Forecasting the future, even a short way ahead, is always fraught with hazard. But with global stock markets at multi-year highs, it is pretty clear that all we are waiting for is for an accident to happen. It could be a military event in the Gulf, or rebels capturing Nigerian oil fields.
Then oil and gold prices will ascend a new peak with a flight to quality. The danger lies in the simultaneous worldwide sell-off of assets from shares to bonds and the need to cover positions. Initially this sell-off would not include gold but as things got progressively worse, and a downward spiral always does, then gold would not be immune.
Thus while gold could quickly spike to $700 or even $800 an ounce, or retest the former all-time high of $850, experienced analysts warn of a correction coming in the gold price itself.

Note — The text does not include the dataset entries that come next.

Relaxed structures from a DFT study of Ir(CH2CHCH) adsorbed on Si-terminated IrSi(011) (axes b < a < c)

They can include metastable forms and reference structures, such as a clean host or a free molecule. Learned potentials proposed many of the starting structures, and made any amorphous part.

A slab (C3H4Ir49Si48), relaxed in rev-vdW-DF2 with the first 48 atoms held:
104
Lattice="13.176 0 0 -5.5698 11.9409 0 0 0 25" pbc="T T F"
Si 6.923 2.416 6
Si -0.296 2.818 6
Si 2.237 5.401 6
Si 8.194 5.803 6
Si -2.449 8.386 6
Si 3.507 8.788 6
Si 6.04 11.371 6
Si -1.179 11.774 6
Ir 0.398 0.6 6.788
Ir 4.62 2.107 6.788
Ir 8.888 3.585 6.788
Ir -0.066 5.092 6.788
Ir 4.201 6.571 6.788
Ir 8.423 8.078 6.788
Ir -0.485 9.556 6.788
Ir 3.737 11.063 6.788
Ir 6.696 0.194 7.05
Ir 10.963 1.672 7.05
Ir 2.009 3.179 7.05
Ir 6.277 4.657 7.05
Ir -2.677 6.164 7.05
Ir 1.59 7.643 7.05
Ir 5.812 9.15 7.05
Ir -3.096 10.628 7.05
Si 2.703 0.961 7.837
Si 8.66 1.364 7.837
Si 11.193 3.947 7.837
Si 3.973 4.349 7.837
Si 6.506 6.932 7.837
Si -0.713 7.334 7.837
Si 1.82 9.917 7.837
Si 7.777 10.319 7.837
Si 12.434 0.724 8.916
Si 5.215 1.126 8.916
Si 7.747 3.709 8.916
Si 0.528 4.111 8.916
Si 3.061 6.694 8.916
Si 9.018 7.096 8.916
Si -1.625 9.68 8.916
Si 4.331 10.082 8.916
Ir 10.131 0.415 9.704
Ir 1.222 1.894 9.704
Ir 5.444 3.401 9.704
Ir 9.712 4.879 9.704
Ir 0.758 6.386 9.704
Ir 5.025 7.864 9.704
Ir -3.929 9.371 9.704
Ir 0.339 10.849 9.704
Ir 7.532 1.515 9.924
Ir -1.381 2.974 9.931
Ir 2.842 4.49 9.918
Ir 7.114 5.961 9.913
Ir -1.849 7.478 9.916
Ir 2.438 8.983 9.946
Ir 6.63 10.454 9.902
Ir -2.264 11.932 9.904
Si 3.518 2.264 10.737
Si -1.181 5.265 10.735
Si 4.827 5.623 10.745
Si 7.344 8.23 10.747
Si 0.123 8.631 10.732
Si 9.532 2.632 10.787
Si 2.611 11.268 10.771
Si -4.58 11.609 10.781
Si 3.889 8.039 11.834
Si 5.256 11.447 11.757
Si 0.126 2.12 11.873
Si 6.151 2.482 11.874
Si 8.597 5.134 11.887
Si 1.447 5.46 11.883
Si -3.273 8.48 11.921
Si -0.772 11.084 11.878
Ir 5.922 9.212 12.527
Ir 6.874 0.261 12.633
Ir 2.172 3.254 12.576
Ir 6.303 4.83 12.591
Ir -2.537 6.251 12.588
Ir 1.579 7.787 12.563
Ir -3.105 10.799 12.557
Ir 11.031 1.821 12.672
Ir 3.312 10.173 12.745
Ir 4.216 1.33 12.793
Ir 8.377 2.87 12.82
Ir -0.5 4.309 12.777
Ir 3.689 5.853 12.81
Ir 7.992 7.341 12.838
Ir -1.015 8.848 12.785
Ir 7.531 11.878 12.938
Si 4.43 3.607 13.418
Si 10.354 4.027 13.42
Si -0.28 6.594 13.406
Si 5.674 7.004 13.427
Si 0.98 9.985 13.432
Si 1.917 1.047 13.463
Si 8.2 9.602 13.677
Si 8.911 0.743 13.778
Ir 5.183 11.41 14.179
C 7.665 10.586 15.183
H 5.227 8.967 15.415
H -4.698 11.197 15.592
C 5.202 10 15.772
C 6.435 10.743 15.904
H 4.445 10.183 16.539
H 6.467 11.501 16.696

A slab (C3H4Ir49Si48), relaxed in rev-vdW-DF2 with the first 48 atoms held:
104
Lattice="13.176 0 0 -5.5698 11.9409 0 0 0 25" pbc="T T F"
Si 6.923 2.416 6
Si -0.296 2.818 6
Si 2.237 5.401 6
Si 8.194 5.803 6
Si -2.449 8.386 6
Si 3.507 8.788 6
Si 6.04 11.371 6
Si -1.179 11.774 6
Ir 0.398 0.6 6.788
Ir 4.62 2.107 6.788
Ir 8.888 3.585 6.788
Ir -0.066 5.092 6.788
Ir 4.201 6.571 6.788
Ir 8.423 8.078 6.788
Ir -0.485 9.556 6.788
Ir 3.737 11.063 6.788
Ir 6.696 0.194 7.05
Ir 10.963 1.672 7.05
Ir 2.009 3.179 7.05
Ir 6.277 4.657 7.05
Ir -2.677 6.164 7.05
Ir 1.59 7.643 7.05
Ir 5.812 9.15 7.05
Ir -3.096 10.628 7.05
Si 2.703 0.961 7.837
Si 8.66 1.364 7.837
Si 11.193 3.947 7.837
Si 3.973 4.349 7.837
Si 6.506 6.932 7.837
Si -0.713 7.334 7.837
Si 1.82 9.917 7.837
Si 7.777 10.319 7.837
Si 12.434 0.724 8.916
Si 5.215 1.126 8.916
Si 7.747 3.709 8.916
Si 0.528 4.111 8.916
Si 3.061 6.694 8.916
Si 9.018 7.096 8.916
Si -1.625 9.68 8.916
Si 4.331 10.082 8.916
Ir 10.131 0.415 9.704
Ir 1.222 1.894 9.704
Ir 5.444 3.401 9.704
Ir 9.712 4.879 9.704
Ir 0.758 6.386 9.704
Ir 5.025 7.864 9.704
Ir -3.929 9.371 9.704
Ir 0.339 10.849 9.704
Ir 7.521 1.498 9.917
Ir -1.362 3.006 9.94
Ir 7.121 5.964 9.909
Ir -1.854 7.469 9.91
Ir 2.429 8.951 9.911
Ir 6.636 10.45 9.913
Ir -2.263 11.928 9.91
Ir 2.846 4.493 9.97
Si 3.515 2.257 10.743
Si 9.503 2.653 10.725
Si 4.843 5.656 10.719
Si 0.114 8.635 10.719
Si 2.624 11.227 10.735
Si -4.553 11.592 10.732
Si -1.2 5.274 10.767
Si 7.305 8.237 10.758
Si 1.378 5.388 11.781
Si 3.939 8.054 11.845
Si 0.104 2.066 11.863
Si 6.116 2.449 11.875
Si 8.569 5.085 11.879
Si -3.273 8.41 11.881
Si -0.792 11.071 11.887
Si 5.24 11.39 11.882
Ir 1.577 7.749 12.45
Ir 6.831 0.231 12.584
Ir 10.947 1.797 12.555
Ir 6.238 4.815 12.552
Ir -2.527 6.192 12.611
Ir 5.951 9.181 12.6
Ir -3.097 10.755 12.569
Ir 2.117 3.2 12.707
Ir 4.174 1.316 12.798
Ir 8.343 2.838 12.773
Ir -0.491 4.202 12.793
Ir 3.607 5.816 12.767
Ir 7.975 7.25 12.806
Ir -1.029 8.799 12.779
Ir 3.296 10.238 12.772
Ir 7.472 11.781 12.781
Si 9.085 0.585 13.401
Si 4.442 3.585 13.447
Si 10.321 3.983 13.42
Si 8.196 9.54 13.425
Si 0.962 9.935 13.396
Si 1.832 0.981 13.458
Si 5.688 6.946 13.636
Si -0.463 6.674 13.691
Ir 1.353 5.415 14.275
C 4.092 6.835 14.623
H 3.669 7.854 14.616
C 3.299 5.965 15.483
H 3.733 5.023 15.837
C 2.064 6.42 16.042
H 1.861 7.495 16.031
H 1.656 5.89 16.91

A slab (C3H4Ir49Si48), relaxed in rev-vdW-DF2 with the first 48 atoms held:
104
Lattice="13.176 0 0 -5.5698 11.9409 0 0 0 25" pbc="T T F"
Si 6.923 2.416 6
Si -0.296 2.818 6
Si 2.237 5.401 6
Si 8.194 5.803 6
Si -2.449 8.386 6
Si 3.507 8.788 6
Si 6.04 11.371 6
Si -1.179 11.774 6
Ir 0.398 0.6 6.788
Ir 4.62 2.107 6.788
Ir 8.888 3.585 6.788
Ir -0.066 5.092 6.788
Ir 4.201 6.571 6.788
Ir 8.423 8.078 6.788
Ir -0.485 9.556 6.788
Ir 3.737 11.063 6.788
Ir 6.696 0.194 7.05
Ir 10.963 1.672 7.05
Ir 2.009 3.179 7.05
Ir 6.277 4.657 7.05
Ir -2.677 6.164 7.05
Ir 1.59 7.643 7.05
Ir 5.812 9.15 7.05
Ir -3.096 10.628 7.05
Si 2.703 0.961 7.837
Si 8.66 1.364 7.837
Si 11.193 3.947 7.837
Si 3.973 4.349 7.837
Si 6.506 6.932 7.837
Si -0.713 7.334 7.837
Si 1.82 9.917 7.837
Si 7.777 10.319 7.837
Si 12.434 0.724 8.916
Si 5.215 1.126 8.916
Si 7.747 3.709 8.916
Si 0.528 4.111 8.916
Si 3.061 6.694 8.916
Si 9.018 7.096 8.916
Si -1.625 9.68 8.916
Si 4.331 10.082 8.916
Ir 10.131 0.415 9.704
Ir 1.222 1.894 9.704
Ir 5.444 3.401 9.704
Ir 9.712 4.879 9.704
Ir 0.758 6.386 9.704
Ir 5.025 7.864 9.704
Ir -3.929 9.371 9.704
Ir 0.339 10.849 9.704
Ir 7.548 1.519 9.939
Ir -1.375 2.977 9.918
Ir 2.833 4.488 9.909
Ir 7.112 5.954 9.906
Ir -1.849 7.471 9.925
Ir 2.431 8.943 9.913
Ir 6.638 10.463 9.91
Ir -2.262 11.932 9.918
Si 3.494 2.272 10.736
Si 4.783 5.662 10.743
Si 7.3 8.252 10.718
Si 0.144 8.616 10.735
Si 2.645 11.216 10.731
Si -4.562 11.61 10.739
Si 9.547 2.632 10.768
Si -1.177 5.256 10.771
Si 6.083 2.423 11.833
Si 8.602 5.08 11.763
Si 0.066 2.136 11.892
Si 1.445 5.467 11.902
Si 3.946 8.067 11.936
Si -3.256 8.463 11.861
Si -0.797 11.071 11.88
Si 5.242 11.449 11.892
Ir 6.281 4.743 12.486
Ir 6.83 0.235 12.559
Ir 2.141 3.258 12.577
Ir -2.563 6.255 12.607
Ir 1.608 7.792 12.587
Ir 5.968 9.197 12.584
Ir -3.105 10.785 12.58
Ir 10.934 1.867 12.666
Ir 4.175 1.322 12.798
Ir 8.277 2.83 12.761
Ir -0.525 4.317 12.831
Ir 3.725 5.859 12.844
Ir 7.996 7.312 12.765
Ir -1.009 8.83 12.779
Ir 3.318 10.275 12.788
Ir 7.47 11.828 12.793
Si 9.071 0.621 13.445
Si 1.83 1.044 13.414
Si 4.376 3.607 13.407
Si -0.301 6.6 13.416
Si 8.189 9.58 13.44
Si 0.971 9.983 13.411
Si 10.368 4.01 13.651
Si 5.731 6.965 13.716
Ir 8.342 5.142 14.279
C 6.723 6.463 15.276
H 6.008 4.392 15.545
C 6.812 5.105 15.759
H 7.229 7.25 15.847
C 8.019 4.631 16.369
H 8.065 3.579 16.659
H 8.654 5.304 16.954

A slab (C3H4Ir49Si48), relaxed in rev-vdW-DF2 with the first 48 atoms held:
104
Lattice="13.176 0 0 -5.5698 11.9409 0 0 0 25" pbc="T T F"
Si 6.923 2.416 6
Si -0.296 2.818 6
Si 2.237 5.401 6
Si 8.194 5.803 6
Si -2.449 8.386 6
Si 3.507 8.788 6
Si 6.04 11.371 6
Si -1.179 11.774 6
Ir 0.398 0.6 6.788
Ir 4.62 2.107 6.788
Ir 8.888 3.585 6.788
Ir -0.066 5.092 6.788
Ir 4.201 6.571 6.788
Ir 8.423 8.078 6.788
Ir -0.485 9.556 6.788
Ir 3.737 11.063 6.788
Ir 6.696 0.194 7.05
Ir 10.963 1.672 7.05
Ir 2.009 3.179 7.05
Ir 6.277 4.657 7.05
Ir -2.677 6.164 7.05
Ir 1.59 7.643 7.05
Ir 5.812 9.15 7.05
Ir -3.096 10.628 7.05
Si 2.703 0.961 7.837
Si 8.66 1.364 7.837
Si 11.193 3.947 7.837
Si 3.973 4.349 7.837
Si 6.506 6.932 7.837
Si -0.713 7.334 7.837
Si 1.82 9.917 7.837
Si 7.777 10.319 7.837
Si 12.434 0.724 8.916
Si 5.215 1.126 8.916
Si 7.747 3.709 8.916
Si 0.528 4.111 8.916
Si 3.061 6.694 8.916
Si 9.018 7.096 8.916
Si -1.625 9.68 8.916
Si 4.331 10.082 8.916
Ir 10.131 0.415 9.704
Ir 1.222 1.894 9.704
Ir 5.444 3.401 9.704
Ir 9.712 4.879 9.704
Ir 0.758 6.386 9.704
Ir 5.025 7.864 9.704
Ir -3.929 9.371 9.704
Ir 0.339 10.849 9.704
Ir -1.37 2.976 9.914
Ir 2.841 4.482 9.919
Ir 7.112 5.963 9.914
Ir -1.831 7.493 9.934
Ir 2.424 8.951 9.915
Ir 6.642 10.46 9.908
Ir -2.27 11.923 9.923
Ir 7.526 1.499 9.993
Si 9.539 2.652 10.731
Si -1.165 5.257 10.745
Si 4.816 5.641 10.747
Si 7.31 8.244 10.738
Si -4.56 11.613 10.746
Si 3.516 2.262 10.791
Si 0.153 8.634 10.768
Si 2.61 11.23 10.764
Si -3.275 8.475 11.847
Si -0.743 11.199 11.769
Si 0.145 2.163 11.886
Si 6.124 2.522 11.896
Si 8.601 5.135 11.879
Si 1.454 5.501 11.883
Si 3.904 8.14 11.868
Si 5.315 11.492 11.86
Ir 11.025 1.872 12.616
Ir 2.175 3.308 12.616
Ir 6.299 4.862 12.594
Ir -2.54 6.246 12.577
Ir 1.583 7.852 12.613
Ir 5.959 9.273 12.571
Ir -3.04 10.789 12.688
Ir 8.384 2.873 12.757
Ir -0.475 4.352 12.813
Ir 3.685 5.904 12.806
Ir 7.995 7.334 12.805
Ir -1.104 8.78 12.769
Ir 3.319 10.348 12.803
Ir 7.54 11.841 12.829
Ir 6.782 0.402 12.961
Ir 4.192 1.443 12.982
Si 9.172 0.655 13.371
Si 10.343 4.058 13.408
Si -0.282 6.627 13.433
Si 5.657 7.068 13.417
Si 1.859 1.102 13.491
Si 4.421 3.716 13.472
Si 8.211 9.598 13.456
Si 1.286 9.795 13.907
Ir -0.816 10.985 14.138
C 6.869 0.809 15.11
H 6.497 1.829 15.263
H 7.903 0.75 15.5
C 0.665 10.305 15.572
C 0.422 11.719 15.723
H 0.283 9.604 16.319
H 5.384 0.103 16.58

A slab (C3H4Ir49Si48), relaxed in rev-vdW-DF2 with the first 48 atoms held:
104
Lattice="13.176 0 0 -5.5698 11.9409 0 0 0 25" pbc="T T F"
Si 6.923 2.416 6
Si -0.296 2.818 6
Si 2.237 5.401 6
Si 8.194 5.803 6
Si -2.449 8.386 6
Si 3.507 8.788 6
Si 6.04 11.371 6
Si -1.179 11.774 6
Ir 0.398 0.6 6.788
Ir 4.62 2.107 6.788
Ir 8.888 3.585 6.788
Ir -0.066 5.092 6.788
Ir 4.201 6.571 6.788
Ir 8.423 8.078 6.788
Ir -0.485 9.556 6.788
Ir 3.737 11.063 6.788
Ir 6.696 0.194 7.05
Ir 10.963 1.672 7.05
Ir 2.009 3.179 7.05
Ir 6.277 4.657 7.05
Ir -2.677 6.164 7.05
Ir 1.59 7.643 7.05
Ir 5.812 9.15 7.05
Ir -3.096 10.628 7.05
Si 2.703 0.961 7.837
Si 8.66 1.364 7.837
Si 11.193 3.947 7.837
Si 3.973 4.349 7.837
Si 6.506 6.932 7.837
Si -0.713 7.334 7.837
Si 1.82 9.917 7.837
Si 7.777 10.319 7.837
Si 12.434 0.724 8.916
Si 5.215 1.126 8.916
Si 7.747 3.709 8.916
Si 0.528 4.111 8.916
Si 3.061 6.694 8.916
Si 9.018 7.096 8.916
Si -1.625 9.68 8.916
Si 4.331 10.082 8.916
Ir 10.131 0.415 9.704
Ir 1.222 1.894 9.704
Ir 5.444 3.401 9.704
Ir 9.712 4.879 9.704
Ir 0.758 6.386 9.704
Ir 5.025 7.864 9.704
Ir -3.929 9.371 9.704
Ir 0.339 10.849 9.704
Ir 7.528 1.497 9.918
Ir -1.373 2.981 9.917
Ir 2.862 4.519 9.942
Ir 7.119 5.976 9.92
Ir -1.847 7.478 9.911
Ir 2.412 8.932 9.922
Ir 6.649 10.463 9.933
Ir -2.257 11.937 9.92
Si 3.514 2.278 10.75
Si 9.508 2.652 10.743
Si -1.176 5.266 10.743
Si 4.847 5.655 10.762
Si 7.286 8.263 10.776
Si 0.129 8.621 10.764
Si 2.642 11.212 10.786
Si -4.541 11.608 10.756
Si 3.899 8.149 11.778
Si 0.124 2.162 11.884
Si 6.147 2.495 11.882
Si 8.606 5.141 11.864
Si 1.43 5.525 11.872
Si -3.195 8.517 11.884
Si -0.754 11.117 11.887
Si 5.267 11.476 11.877
Ir 6.876 0.306 12.614
Ir 10.996 1.874 12.595
Ir 2.166 3.29 12.594
Ir 6.278 4.839 12.581
Ir -2.522 6.29 12.58
Ir 5.931 9.286 12.629
Ir -3.064 10.824 12.625
Ir 1.642 7.828 12.745
Ir 4.212 1.359 12.81
Ir 8.385 2.905 12.802
Ir -0.484 4.354 12.803
Ir 3.623 5.866 12.775
Ir 8.015 7.332 12.802
Ir -0.962 8.875 12.837
Ir 7.509 11.861 12.809
Ir 3.347 10.358 12.938
Si 9.126 0.7 13.449
Si 1.867 1.089 13.418
Si 4.411 3.65 13.412
Si 10.355 4.077 13.417
Si 8.208 9.61 13.42
Si -0.274 6.623 13.464
Si 0.989 10.061 13.466
Si 6.041 6.725 13.948
Ir 4.033 8.017 14.221
C 5.393 7.11 15.645
H 6.017 9.247 15.7
C 5.22 8.528 15.908
C 3.905 8.995 16.202
H 4.896 6.363 16.275
H 3.737 10.071 16.28
H 3.199 8.366 16.753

How low would gold go? Again guessing the future is harzardous but a 50% correction from a price spike is not uncommon in markets, especially at a time of global market capital turmoil. That would leave buyers of gold at the top seriously out-of-pocket.
Safe haven
However, gold might well be the quickest asset to recover from such a crisis. First, there would still be funds that need to find a home and gold offers strong residual value and other defensive properties.
Secondly, the response of the US monetary authorities to such a financial crisis would almost certainly be the printing of money; and this would automatically enhance the value of gold as a quasi-currency with a fixed supply.
Under this scenario gold could start a very powerful rally indeed. To reach its previous 1980 value, with an adjustment for inflation since then, gold needs to be worth $3,200 an ounce, and remember that markets tend to overshoot on the upside, so $5,000 an ounce is not impossible.
So should gold investors just hang on? That is probably the wisest council as judging market moves and timing sales is notoriously difficult, and the upside in the medium to long-term looks excellent.